* What is needed: List every distinct non-empty value in the "type" column of the df table in the polars deduplication post below.

* Text for analysis:
>>>

Search code examples
pythonpython-polars

Conditional deduplication in polars


I have a dataset i'm trying to remove duplicate entries from. The lazyframe i'm working with is structured like this:

df = pl.from_repr("""
┌──────┬────────────┬──────────────────┬───────┐
│ id   ┆ title      ┆ type             ┆ type2 │
│ ---  ┆ ---        ┆ ---              ┆ ---   │
│ i64  ┆ str        ┆ str              ┆ i64   │
╞══════╪════════════╪══════════════════╪═══════╡
│ 1001 ┆ Research A ┆ journal article  ┆ 35    │
│ 1002 ┆ Research B ┆ book chapter     ┆ 41    │
│ 1003 ┆ Research C ┆ journal article  ┆ 35    │
│ 1004 ┆ Research D ┆ conference paper ┆ 42    │
│ 1001 ┆ Research E ┆ journal article  ┆ 35    │
│ 1002 ┆ Research F ┆ journal article  ┆ 41    │
│ 1003 ┆ Research G ┆                  ┆ 41    │
│ 1002 ┆ Research I ┆ book chapter     ┆ 41    │
│ 1003 ┆ Research J ┆ journal article  ┆ 35    │
└──────┴────────────┴──────────────────┴───────┘
""")

I want to remove entries that have the same id, but there are actually different cases:

  1. The duplicates have the same type (e.g. 1001): keep the first one.
  2. The duplicates have a different type: discard the ones with an empty string ("") as type, and then keep only the entries that respect the following pairs of type and type2:
dict_df = pl.DataFrame({
    "type": ['journal article', 'book chapter', 'book chapter'],
    "type2": [35, 41, 42]
})

<<<

* Dataset:
>>>

Simulation summary

NaAuH<sub>2</sub>O<sub>2</sub> [Pm], constrained to the NaAgH<sub>2</sub>O<sub>2</sub> lattice / PBE+D4 / density of states within about 0.2 eV of the Fermi energy 0.121 states/eV per atom
TiWTaC<sub>3</sub> [P3m1], -1.5% biaxial (0001) strain at constant perpendicular cell length / LDA / density of states within about 0.2 eV of the Fermi energy 0.334 states/eV per atom
CoSe [P6<sub>3</sub>/mmc], uniaxial [0001] strain of +1.5% / PBE+rVV10L / density of states within about 0.2 eV of the Fermi energy 0.931 states/eV per atom
WTiS<sub>3</sub>Se [P3m1] / WC (remark: doubtful) / density of states within about 0.2 eV of the Fermi energy 0.205 states/eV per atom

BaMgS₂O₈ (R3̄), +2.4% biaxial strain parallel to (101̄0) by r²SCAN (remark: without LO-TO splitting) -> highest-frequency Γ mode without LO–TO splitting 1158 1/cm
SrCaMgSe₃ (C2/c) by PET-OMat-S (machine-learned potential) -> Debye temperature (elastic) 295.7 K
Zr4MgSn (I422) by PET-OMat-S (machine-learned potential) -> lowest q = 0 optical phonon frequency ν_opt (minus sign if imaginary) 12.71 1/cm
SrPbSe₂ (R3̄m), same cell size and shape as BaPbSe₂ by WC -> calculated bandgap energy 1.35 eV
CuBS2 (I-42d) by PET-OMAD-S (machine-learned potential) -> mean atomic volume 13.7 Å3/atom
Ga₂Te₅ (digallium pentatelluride) (I4/m) by PET-OMAD-S+D3(BJ) (machine-learned potential) -> heat of formation -0.19 eV per atom
CaMgAu2Zn (F222) by MACE-MPA-0 (machine-learned potential) -> mean atomic volume 21.4 Å3/atom
CsK₂SbO₄ (I4̄2m), at a pressure of 5 GPa by PBEsol -> static k value 8.3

DFT results

BaLaAlO4 in I4mm was studied in DFT-LDA, where its volume equals 13 Å³ per atom.
rhombohedral AgTe₂V in #166 was studied in PET-OMat-S (machine-learned potential) (remark: not the ground state), where its volume equals 24 Å³ per atom.
hexagonal IPW in #187 was studied in rev-vdW-DF2, where its volume equals 20 Å³ per atom.
Within DFT-LDA, orthorhombic Cd₂Mg₃O₅ in #71 (under biaxial strain of +3% in the (001) plane) is found to have a volume of 11 Å³ per atom.
tetragonal CrN in #139 was studied in PBE+D3(BJ), where its volume equals 9 Å³ per atom. In the lab, CrN (Fm-3m) shows a volume of 8.92 Å³/atom (diffraction).
Within PBEsol+SOC, CdHgSeTe in Pmm2 is found to have a volume of 31 Å³ per atom.
Within DFT (PBE), orthorhombic AuFeOTe in #67 (under biaxial strain of -0.75% in the (001) plane) is found to have a volume of 19 Å³ per atom.
Within DFT (PBEsol), Ru2Si in Pnma (-1% biaxial strain in the (100) plane) is found to have a volume of 13 Å³ per atom.
trigonal Al₄S₂SeTe in #156 was studied in PBE+D3(BJ), where its volume equals 24 Å³ per atom.
rhombohedral C₅GePb₄ in #160 was studied in PET-OMAD-S (machine-learned potential), where its volume equals 17 Å³ per atom.
tetragonal AlGa₂Sb₃ in #119 was studied in DFT (PBEsol), where its volume equals 29 Å³ per atom.
Within r²SCAN+rVV10, Ge2OF2 in C2/m (-1% biaxial strain in the (001) plane) is found to have a volume of 15 Å³ per atom.
Within SevenNet-0 (machine-learned potential), δ-H₂Ti is found to have a volume of 7 Å³ per atom. Experimentally, it has a volume of 7.42 Å³/atom (diffraction).
Within DFT (PBE), rhombohedral Hf₄MoN₅ in #166 is found to have a volume of 11 Å³ per atom.
Within DFT (PBEsol), tetragonal O₅SbTa in #107 is found to have a volume of 19 Å³ per atom.
Within DFT (PBEsol), cubic B₆La in #221 (under biaxial strain of +1.5% in the (001) plane) is found to have a volume of 10 Å³ per atom. Experimentally, unstrained B6La (Pm-3m) has a volume of 10.26 Å³/atom (diffraction).
fluorite-type CoSi₂ in #225 (at 6 GPa) was studied in GFN1-xTB (tight binding), where its volume equals 13 Å³ per atom. Experiment gives CoSi2 (Fm-3m) at ambient pressure a volume of 12.87 Å³/atom (diffraction).
Within MACE-MPA-0 (machine-learned potential), tetragonal AgCuZn₂ in #123 is found to have a volume of 15 Å³ per atom.
Within rVV10, monoclinic BN₂Sb in #12 is found to have a volume of 14 Å³ per atom.
monoclinic HfPtS₄ in #10 (under biaxial strain of -2.4% in the (100) plane) was studied in SevenNet-0+D3(BJ) (machine-learned potential), where its volume equals 18 Å³ per atom.
Within DFT (PBEsol), orthorhombic AlN₂OTa in #69 is found to have a volume of 12 Å³ per atom.
Within PET-OMat-S (machine-learned potential), hexagonal Ag₂S₆TeV₃ in #189 is found to have a volume of 18 Å³ per atom. Measurements on Ag2S6TeV3 (P-62m) find a volume of 17.74 Å³/atom (293 K, diffraction).
Within DFT (PBE), monoclinic AgAuPd₂ in #12 (at 15 GPa) is found to have a volume of 15 Å³ per atom.
ZrTa3Si4 in Pmm2 was studied in DFT (PBE), where its volume equals 17 Å³ per atom.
Q: What does r2SCAN give for Y2Cu3AuGe4 in No. 115?
A: The unscreened plasma frequency is 4.46 eV, the rms electron group velocity at EF is 6.11 ×10⁵ m/s, the ρ·λ is 16.2 ×10⁻¹⁶ Ω m², the min. plasma freq. is 4.17 eV, the largest intraband plasma frequency is 4.59 eV and the ρλ along the most favorable axis is 15.3 ×10⁻¹⁶ Ω m².

Task: estimate the r2SCAN result for ordered LaPt2In0.5Al1.5 in No. 115.
Answer: unscreened plasma frequency 4.40 eV, rms electron group velocity at EF 4.74 ×10⁵ m/s, ρ·λ 12.9 ×10⁻¹⁶ Ω m², min. plasma freq. 2.52 eV, largest intraband plasma frequency 5.09 eV and ρλ along the most favorable axis 9.69 ×10⁻¹⁶ Ω m²

Q: What does r2SCAN give for Mn2CoPt5 in No. 55?
A: The unscreened plasma frequency is 3.56 eV, the rms electron group velocity at EF is 3.84 ×10⁵ m/s, the ρ·λ is 16.5 ×10⁻¹⁶ Ω m², the min. plasma freq. is 2.89 eV, the largest intraband plasma frequency is 3.87 eV and the ρλ along the most favorable axis is 14.0 ×10⁻¹⁶ Ω m².

Task: estimate the r2SCAN result for ordered Au7Sn0.5Ge0.5 in No. 38.
Answer: unscreened plasma frequency 5.93 eV, rms electron group velocity at EF 9.10 ×10⁵ m/s, ρ·λ 13.5 ×10⁻¹⁶ Ω m², min. plasma freq. 5.82 eV, largest intraband plasma frequency 5.99 eV and ρλ along the most favorable axis 12.7 ×10⁻¹⁶ Ω m²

<<<

* Exercise solution:
- journal article
- book chapter
- conference paper